I’ll start:
When I was first learning to use Docker, I didn’t realize that most tutorials that include a database don’t configure the database to persist. Imagine my surprise when I couldn’t figure out why the database kept getting wiped!
Spending hours and hours debugging an issue where files weren’t being written before finally realising I was looking in my host file system not the container… fml.
I still don’t really know how to get mounted folders to not wreck permission on the files. You can use a non root user, but that requires users have UID 1000 when you distribute an image.
- Docker swarm does not respect its own compose spec, exposes services on all interfaces and bypasses firewall rules [1], [2]
- 1 million SLOC daemon running as root [1]
- Buggy network implementation, sometimes requires restarting the daemon to release bridges [1]
- Requires frequent rebuilds to keep up to date with security patches [1] [2] [3]
- No proper support for external config files/templating, not possible to do graceful reloads, requires full restarts/downtime for simple configuration changes [1]
- Buggy NAT implementation [1]
- Buggy overlay network implementation, causes TCP resets [1]
- No support for PID limits/fork bomb protection [1], no support for I/O limits [2]

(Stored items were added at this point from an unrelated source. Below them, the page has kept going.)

Cd1 0.00167 -0.00082 0.00358
Cd2 -0.00086 -0.00137 0.00152
Cd3 0.00048 0.00103 -0.00158
Cd4 0.00009 0.00156 -0.00156

Cl3 moved by -0.00473 -0.00002 -0.01423
Cl1 -0.00053 0.00015 -0.00026
Cl2 0.00017 0.00015 -0.00040
Cl3 0.00454 -0.00021 0.01049
Cl4 0.00088 -0.00423 -0.00317
Cl5 -0.00069 0.00055 -0.00033
Cl6 -0.00287 -0.00337 0.00130
Cl7 0.00155 0.00471 -0.00303
Cl8 -0.00024 0.00078 -0.00029
Cl9 0.00013 -0.00008 -0.00044
Cl10 -0.00072 0.00099 0.00049
Cl11 -0.00077 0.00042 -0.00100
Cl12 0.00043 0.00063 0.00024
Cl13 -0.00016 -0.00022 0.00014
Cl14 0.00084 0.00013 -0.00065
Cl15 0.00018 0.00009 0.00085
Cl16 0.00015 0.00040 0.00044
Cl17 0.00116 -0.00147 -0.00093
Cl18 -0.00089 -0.00093 0.00042
Cl19 0.00077 -0.00183 -0.00130
Cl20 0.00030 -0.00010 0.00013
Cl21 0.00011 0.00144 0.00085
Cl22 0.00066 0.00066 0.00025
Cl23 0.00024 -0.00017 -0.00159
Cl24 -0.00310 0.00262 0.00022
Cl25 -0.00045 0.00022 0.00112
Cl26 0.00064 0.00018 0.00058
Cl27 0.00007 -0.00020 -0.00052
Cl28 -0.00002 -0.00027 0.00114
Cl29 0.00022 0.00005 -0.00088
Cl30 -0.00151 -0.00018 -0.00061
Cl31 -0.00005 -0.00004 -0.00060
Cl32 0.00007 -0.00055 -0.00051
Cl33 0.00086 -0.00244 -0.00058
Cl34 0.00034 0.00196 -0.00140
Cl35 -0.00103 0.00027 -0.00065
Cl36 -0.00107 0.00150 0.00148
Ca1 -0.00109 0.00038 0.00225
Ca2 0.00053 -0.00010 0.00022
Ca3 -0.00020 0.00019 0.00033
Ca4 0.00066 -0.00014 0.00132
Rb1 -0.00229 -0.00026 0.00013
Rb2 -0.00071 0.00112 -0.00124
Rb3 0.00046 -0.00081 -0.00032
Rb4 -0.00005 -0.00026 0.00130
Rb5 0.00108 0.00008 0.00126
Rb6 0.00013 -0.00143 -0.00184
Rb7 0.00143 0.00025 0.00103
Rb8 -0.00174 -0.00003 -0.00079
Rb9 -0.00068 0.00033 0.00034
Rb10 -0.00117 0.00104 -0.00005
Rb11 -0.00101 -0.00104 -0.00064
Rb12 0.00011 0.00024 -0.00065
Sr1 0.00035 -0.00055 0.00121
Sr2 0.00102 -0.00089 -0.00097
Sr3 0.00131 -0.00118 0.00132
Sr4 -0.00100 0.00022 -0.00337
Cd1 0.00011 -0.00046 -0.00250
Cd2 0.00153 -0.00135 -0.00111
Cd3 0.00067 0.00094 -0.00012
Cd4 0.00034 0.00219 0.00187

Cl4 moved by 0.01500 0.00000 0.00000
Cl1 0.00011 0.00015 0.00003
Cl2 0.00013 0.00021 0.00033
Cl3 -0.00074 -0.00185 -0.00128
Cl4 -0.02693 0.00058 0.00137
Cl5 0.00062 0.00065 -0.00293
Cl6 0.00737 -0.00100 -0.00349
Cl7 0.00005 0.00095 -0.00012
Cl8 -0.00052 0.00075 -0.00002
Cl9 0.00048 -0.00012 0.00052
Cl10 -0.00141 0.00216 -0.00074
Cl11 -0.00031 0.00025 -0.00086
Cl12 0.00047 0.00041 0.00058
Cl13 0.00004 0.00001 0.00050
Cl14 0.00103 -0.00060 -0.00050
Cl15 0.00014 0.00026 0.00048
Cl16 0.00023 0.00072 -0.00006
Cl17 0.00119 -0.00159 -0.00014
Cl18 0.00024 0.00029 -0.00015
Cl19 -0.00010 -0.00326 0.00019
Cl20 0.00039 -0.00017 0.00060
Cl21 0.00090 0.00140 0.00024
Cl22 0.00390 0.00079 -0.00030
Cl23 0.00710 0.00018 0.00199
Cl24 0.00116 -0.00007 0.00220
Cl25 -0.00031 0.00011 0.00075
Cl26 0.00101 -0.00001 0.00110
Cl27 -0.00015 -0.00015 0.00052
Cl28 0.00068 -0.00006 0.00086
Cl29 -0.00058 0.00185 0.00038
Cl30 -0.00149 0.00003 -0.00026
Cl31 -0.00020 0.00003 -0.00024
Cl32 -0.00007 -0.00053 -0.00019
Cl33 0.00051 -0.00076 0.00017
Cl34 -0.00029 0.00003 -0.00075
Cl35 -0.00101 0.00035 0.00012
Cl36 -0.00028 0.00012 0.00087
Ca1 -0.00119 0.00117 0.00112
Ca2 -0.00232 -0.00024 0.00041
Ca3 -0.00030 0.00016 -0.00027
Ca4 0.00057 -0.00056 -0.00005
Rb1 -0.00090 -0.00016 0.00037
Rb2 -0.00134 0.00261 -0.00024
Rb3 0.00067 -0.00099 -0.00086
Rb4 0.00002 -0.00007 0.00092
Rb5 0.00011 -0.00163 0.00148
Rb6 0.00020 -0.00155 -0.00150
Rb7 -0.00028 0.00005 -0.00020
Rb8 0.00241 0.00287 -0.00003
Rb9 -0.00086 0.00049 -0.00045
Rb10 -0.00124 0.00089 -0.00073
Rb11 0.00287 -0.00494 -0.00010
Rb12 0.00022 0.00057 -0.00064
Sr1 0.00020 -0.00015 -0.00043
Sr2 -0.00305 -0.00090 -0.00004
Sr3 0.00120 -0.00146 0.00102
Sr4 -0.00047 0.00144 -0.00069
Cd1 0.00495 -0.00060 -0.00802
Cd2 0.00039 -0.00171 0.00001
Cd3 0.00059 0.00098 -0.00090
Cd4 0.00418 0.00171 0.00802

Cl4 moved by -0.01500 0.00000 0.00000
Cl1 -0.00089 0.00016 0.00035
Cl2 0.00014 0.00022 0.00033
Cl3 0.00096 0.00100 0.00046
Cl4 0.02612 -0.00163 -0.00162
Cl5 -0.00252 0.00058 0.00304
Cl6 -0.00811 -0.00084 0.00453
Cl7 0.00063 0.00093 -0.00006
Cl8 -0.00042 0.00075 0.00020
Cl9 -0.00018 -0.00012 0.00026
Cl10 0.00006 -0.00019 0.00041
Cl11 -0.00117 0.00028 -0.00057
Cl12 0.00047 0.00039 0.00058
Cl13 0.00005 -0.00003 0.00048
Cl14 0.00102 0.00020 -0.00010
Cl15 0.00018 0.00017 0.00053
Cl16 -0.00002 -0.00015 -0.00015
Cl17 0.00116 -0.00145 -0.00017
Cl18 0.00022 0.00014 -0.00022
Cl19 0.00142 -0.00042 -0.00133
Cl20 0.00039 -0.00013 0.00058
Cl21 0.00015 0.00147 -0.00001
Cl22 -0.00250 0.00080 -0.00002
Cl23 -0.00622 0.00005 -0.00443
Cl24 -0.00160 -0.00019 -0.00299
Cl25 -0.00072 0.00012 0.00098
Cl26 0.00092 -0.00001 0.00084
Cl27 0.00031 -0.00015 0.00037
Cl28 -0.00027 -0.00008 0.00054
Cl29 0.00113 -0.00107 -0.00136
Cl30 -0.00148 0.00000 -0.00029
Cl31 -0.00021 -0.00001 -0.00023
Cl32 -0.00004 -0.00067 -0.00011
Cl33 0.00048 -0.00065 0.00016
Cl34 -0.00015 -0.00038 -0.00070
Cl35 -0.00098 0.00027 0.00010
Cl36 -0.00015 0.00080 0.00048
Ca1 -0.00104 0.00042 0.00075
Ca2 0.00319 -0.00026 -0.00105
Ca3 -0.00030 0.00016 -0.00026
Ca4 0.00057 -0.00056 -0.00002
Rb1 -0.00080 -0.00041 0.00012
Rb2 0.00056 -0.00045 -0.00021
Rb3 0.00045 -0.00060 -0.00110
Rb4 -0.00012 -0.00047 0.00067
Rb5 0.00208 0.00146 0.00149
Rb6 0.00028 -0.00128 -0.00180
Rb7 -0.00037 0.00042 0.00007
Rb8 -0.00370 -0.00278 -0.00004
Rb9 -0.00075 0.00020 -0.00014
Rb10 -0.00114 0.00116 -0.00037
Rb11 -0.00453 0.00260 -0.00045
Rb12 0.00010 0.00018 -0.00037
Sr1 0.00018 -0.00014 -0.00048
Sr2 0.00216 -0.00092 0.00107
Sr3 0.00111 -0.00072 0.00058
Sr4 -0.00037 0.00077 -0.00034
Cd1 -0.00301 -0.00087 0.00910
Cd2 0.00029 -0.00102 0.00040
Cd3 0.00057 0.00099 -0.00080
Cd4 -0.00359 0.00204 -0.00769

Cl4 moved by 0.00647 0.01353 0.00000
Cl1 -0.00001 0.00029 -0.00005
Cl2 0.00014 0.00023 0.00035
Cl3 -0.00109 0.00243 0.00300
Cl4 -0.01097 -0.02140 0.00008
Cl5 0.00000 -0.00032 -0.00140
Cl6 0.00326 -0.00213 -0.00129
Cl7 0.00021 0.00061 -0.00008
Cl8 -0.00049 0.00069 0.00001
Cl9 0.00031 -0.00020 0.00041
Cl10 -0.00048 0.00478 -0.00327
Cl11 -0.00068 0.00038 -0.00063
Cl12 0.00048 0.00040 0.00052
Cl13 0.00006 0.00005 0.00047
Cl14 0.00060 0.00034 -0.00016
Cl15 0.00011 0.00051 0.00014
Cl16 0.00053 0.00135 0.00003
Cl17 0.00112 -0.00127 -0.00044
Cl18 0.00076 0.00065 -0.00016
Cl19 -0.00037 0.00107 -0.00357
Cl20 0.00039 -0.00015 0.00053
Cl21 0.00082 0.00154 0.00033
Cl22 0.00203 0.00014 -0.00015
Cl23 0.00314 -0.00086 0.00020
Cl24 0.00026 -0.00098 0.00065
Cl25 -0.00043 0.00005 0.00077
Cl26 0.00098 -0.00006 0.00100
Cl27 -0.00003 -0.00047 0.00041
Cl28 0.00024 0.00009 0.00061
Cl29 0.00062 0.00410 0.00349
Cl30 -0.00148 -0.00001 -0.00024
Cl31 -0.00019 0.00008 -0.00026
Cl32 0.00035 -0.00016 -0.00022
Cl33 0.00044 -0.00050 0.00034
Cl34 -0.00033 0.00069 -0.00069
Cl35 -0.00105 0.00056 0.00032
Cl36 -0.00067 0.00099 0.00063
Ca1 -0.00092 -0.00057 0.00106
Ca2 -0.00078 0.00007 -0.00007
Ca3 -0.00037 0.00007 0.00003
Ca4 0.00051 -0.00065 -0.00020
Rb1 -0.00065 -0.00025 0.00013
Rb2 0.00069 0.00106 -0.00029
Rb3 0.00041 -0.00087 -0.00060
Rb4 0.00021 -0.00014 0.00064
Rb5 -0.00081 -0.00140 0.00143
Rb6 0.00004 -0.00145 -0.00137
Rb7 -0.00049 0.00016 -0.00030
Rb8 0.00340 0.00571 -0.00012
Rb9 -0.00061 0.00041 -0.00015
Rb10 -0.00142 0.00099 -0.00081
Rb11 -0.00284 0.00281 -0.00047
Rb12 0.00040 0.00048 -0.00030
Sr1 0.00018 -0.00004 -0.00040
Sr2 -0.00159 -0.00055 0.00025
Sr3 0.00097 -0.00273 0.00086
Sr4 -0.00022 -0.00031 -0.00073
Cd1 0.00258 0.00160 -0.00315
Cd2 0.00017 -0.00308 0.00009
Cd3 0.00059 0.00107 -0.00080
Cd4 0.00197 0.00420 0.00362

Cl4 moved by -0.00647 -0.01353 0.00000
Cl1 -0.00075 0.00001 0.00043
Cl2 0.00013 0.00020 0.00030
Cl3 0.00128 -0.00323 -0.00375
Cl4 0.00992 0.01985 -0.00031
Cl5 -0.00192 0.00154 0.00157
Cl6 -0.00386 0.00030 0.00222
Cl7 0.00048 0.00127 -0.00009
Cl8 -0.00045 0.00081 0.00017
Cl9 0.00000 -0.00004 0.00038
Cl10 -0.00088 -0.00286 0.00301
Cl11 -0.00081 0.00017 -0.00080
Cl12 0.00046 0.00040 0.00064
Cl13 0.00004 -0.00008 0.00051
Cl14 0.00145 -0.00074 -0.00045
Cl15 0.00021 -0.00008 0.00088
Cl16 -0.00032 -0.00077 -0.00024
Cl17 0.00123 -0.00176 0.00013
Cl18 -0.00029 -0.00022 -0.00021
Cl19 0.00167 -0.00471 0.00237
Cl20 0.00039 -0.00015 0.00064
Cl21 0.00023 0.00132 -0.00010
Cl22 -0.00070 0.00145 -0.00016
Cl23 -0.00214 0.00109 -0.00254
Cl24 -0.00071 0.00071 -0.00147
Cl25 -0.00060 0.00019 0.00095
Cl26 0.00095 0.00005 0.00094
Cl27 0.00018 0.00017 0.00047
Cl28 0.00017 -0.00022 0.00080
Cl29 -0.00008 -0.00338 -0.00456
Cl30 -0.00149 0.00004 -0.00031
Cl31 -0.00022 -0.00006 -0.00020
Cl32 -0.00046 -0.00103 -0.00008
Cl33 0.00054 -0.00090 -0.00001
Cl34 -0.00011 -0.00104 -0.00076
Cl35 -0.00094 0.00006 -0.00011
Cl36 0.00024 -0.00008 0.00073
Ca1 -0.00130 0.00214 0.00082
Ca2 0.00165 -0.00057 -0.00058
Ca3 -0.00024 0.00025 -0.00056
Ca4 0.00063 -0.00047 0.00014
Rb1 -0.00105 -0.00032 0.00036
Rb2 -0.00146 0.00111 -0.00016
Rb3 0.00071 -0.00072 -0.00136
Rb4 -0.00031 -0.00041 0.00095
Rb5 0.00301 0.00121 0.00154
Rb6 0.00044 -0.00138 -0.00192
Rb7 -0.00016 0.00032 0.00017
Rb8 -0.00443 -0.00534 0.00005
Rb9 -0.00100 0.00029 -0.00044
Rb10 -0.00096 0.00105 -0.00029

- No sane/safe garbage collection mechanism,
docker system prune --all
deletes all unused volumes - including named volumes which are unused because the container/swarm service that uses them is stopped at that particular moment for whatever reason. Eats disk space like mad [1] [2] - Requires heavy tooling if you’re serious about it (CI, container scanning tools, highly-available registry…) [1], Docker development and infrastructure is fully controlled by Docker Inc. [1] [2] [3] [4] [5] [6]
Be really careful when building images that require secrets for build configuration. Secrets can be passed in as build args, but you MUST UNSET THEM IN THE DOCKERFILE and then repass them in as environment variables at runtime (or else you are leaking your secrets with your image).
Also, image != container. Image is the thing you publish to a registry (e.g. dockerhub). Container is an instance of an image.
This is no longer true with buildkit - you can use the --secret
to securely pass a secret in as an argument.
Early in the history of docker, a lot of bits and bobs hadn’t been worked out yet, and I had a bug land on my desk where a service was leaking memory until it crashed, but only when running in a container. Turns out, the jvm at the time just never collected in a container because the /proc directory was mounted from the host rather than the k8s scheduler. So it would only collect if it did not receive a second allocation request during the GC.